* _Activity_
In the entries that follow, find the line containing "surface, 14.5 Å"; from there, copy every line exactly through the line containing "spin magnetization integrated".

Collection entries:
DFT results

Crystal	Symmetry	System	Theory	Remark	Result	observed
NiHfP	P-6m2	-	r²SCAN	-	density of states within about 0.4 eV of the Fermi energy 0.456 states/eV per atom	-
GaIn4P3Sb2	F222	-	r²SCAN	-	unit-cell edge length a 6.061 Å; unit cell dimension b 6.062 Å; length of lattice vector c 30.51 Å	-
In3MgSr	I-4m2	Pb_In defect (5-fold site), 1/15 substitution	vdW-DF-C09	-	density of states within about 0.4 eV of the Fermi energy 0.314 states/eV per atom	-
Ag3LiBr4	I-42m	neutral v_Li defect, 32-atom simulation cell, with respect to the elemental phases	r2SCAN-L	-	formation energy E_f 3.5 eV	-
CsI2Br	Pnma	(001) surface, 14.5 Å film	HSEsol	-	calculated lowest direct bandgap 2.924 eV	-
clinopyroxene MgGeO3	C2/c	Au_Mg defect (site 1 of 2), 1/8 substitution	DD-PBE0	doubtful	calculated widest band gap in the vicinity of the Fermi level 3.383 eV	undoped MgGeO3 (Pbca): optical gap 5.68 eV (polycrystal, 295 K, diffuse reflectance)
Zn4Pt5Sc	P4/mmm	(1 1 0)-oriented surface, 6.1-Å-thick slab	r2SCAN+SOC	doubtful: it includes the strain energy of another functional's geometry	surface energy per unit area 1.6 J/m2	-
V3Cr3Ge2	R32	-	HSEsol	-	calculated VBM–CBM gap 0.0 eV	-
InZnZr2	P4/mmm	(1 1 0)-oriented surface, 6.4-Å-thick slab	PBEsol	-	electron work function 3.8 eV	-
GaInTe3	Cc	(0 1 0)-oriented surface, 19.2-Å-thick slab	PBEsol	-	valence band maximum below the vacuum level 5.2 eV	-
NaBC	P63/mmc	Si substituting for B, 1 in 18	r²SCAN	-	energy of substitution 2.1 eV	-
Au14MnMg	P4/mmm	neutral Mg_Au defect (site 2 of 5), 32 atoms/cell	PBEsol+DMFT	-	largest lasting magnetic moment of any d shell in the paramagnetic regime 3.919 Bohr magnetons; highest instantaneous on-site magnetic moment of the d electrons 3.992 Bohr magnetons	-
MgZrSb	P4/nmm	-	SevenNet-0 (machine-learned potential)	without LO-TO splitting	maximum zone-center phonon frequency (no LO-TO splitting) 229 1/cm	-
CuIrSr2O6	I4/m	Mn_Cu defect, 1/5 substitution	HISS	not the ground state	net spin magnetization integrated over the cell 22 Bohr magnetons; largest single-site spin moment (m_max) 3.449 Bohr magnetons	-
RbK5As2	P3m1	(11-20) surface, 8.7 Å film	HSE06	doubtful: it includes the strain energy of another functional's geometry	surface energy per unit area 0.2 J/m2	-
GaCuNiSr	R3m	Zn_Cu defect, 1/8 substitution	PET-OMat-S (machine-learned potential)	-	energy of substitution -0.1 eV	-
Hg2MgO3	P1	-	rev-vdW-DF2	-	E_form -1.1 eV per atom	-
InRh2Fe	Fm-3m	(1 1 0)-oriented surface, 4.4-Å-thick slab	vdW-DF-cx	-	density of states within about 0.2 eV of the Fermi energy 0.657 states/eV per atom; spin polarization ratio near the Fermi energy -25.84 %; largest single-site spin moment (m_max) 3.256 Bohr magnetons	-
InNiRhZr	F-43m	-	LDA	-	density of states within about 0.4 eV of the Fermi energy 0.792 states/eV per atom	-
Au2Mg4Ca	P4_2/mnm	-	PBEsol	-	density of states within about 0.4 eV of the Fermi energy 0.413 states/eV per atom	-
Al7Ag2	P-31m	(11-20)-oriented surface, 10.2-Å-thick slab	r²SCAN	-	surface energy per unit area 1.0 J/m2	-
BaSrPtGe	R3m	(11-20) surface, 8.8 Å film	HSE06	-	density of states within about 0.2 eV of the Fermi energy 0.695 states/eV per atom	-
In2MgAs2	P6_3/mmc	(10-10)-oriented surface, 10.5-Å-thick slab	r²SCAN	-	surface energy per unit area 1.0 J/m2	-
In5N2AsSb2	Cm	-	PBEsol	-	calculated VBM–CBM gap 0.0 eV	-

* _Your response_
CsI2Br	Pnma	(001) surface, 14.5 Å film	HSEsol	-	calculated lowest direct bandgap 2.924 eV	-
clinopyroxene MgGeO3	C2/c	Au_Mg defect (site 1 of 2), 1/8 substitution	DD-PBE0	doubtful	calculated widest band gap in the vicinity of the Fermi level 3.383 eV	undoped MgGeO3 (Pbca): optical gap 5.68 eV (polycrystal, 295 K, diffuse reflectance)
Zn4Pt5Sc	P4/mmm	(1 1 0)-oriented surface, 6.1-Å-thick slab	r2SCAN+SOC	doubtful: it includes the strain energy of another functional's geometry	surface energy per unit area 1.6 J/m2	-
V3Cr3Ge2	R32	-	HSEsol	-	calculated VBM–CBM gap 0.0 eV	-
InZnZr2	P4/mmm	(1 1 0)-oriented surface, 6.4-Å-thick slab	PBEsol	-	electron work function 3.8 eV	-
GaInTe3	Cc	(0 1 0)-oriented surface, 19.2-Å-thick slab	PBEsol	-	valence band maximum below the vacuum level 5.2 eV	-
NaBC	P63/mmc	Si substituting for B, 1 in 18	r²SCAN	-	energy of substitution 2.1 eV	-
Au14MnMg	P4/mmm	neutral Mg_Au defect (site 2 of 5), 32 atoms/cell	PBEsol+DMFT	-	largest lasting magnetic moment of any d shell in the paramagnetic regime 3.919 Bohr magnetons; highest instantaneous on-site magnetic moment of the d electrons 3.992 Bohr magnetons	-
MgZrSb	P4/nmm	-	SevenNet-0 (machine-learned potential)	without LO-TO splitting	maximum zone-center phonon frequency (no LO-TO splitting) 229 1/cm	-
CuIrSr2O6	I4/m	Mn_Cu defect, 1/5 substitution	HISS	not the ground state	net spin magnetization integrated over the cell 22 Bohr magnetons; largest single-site spin moment (m_max) 3.449 Bohr magnetons	-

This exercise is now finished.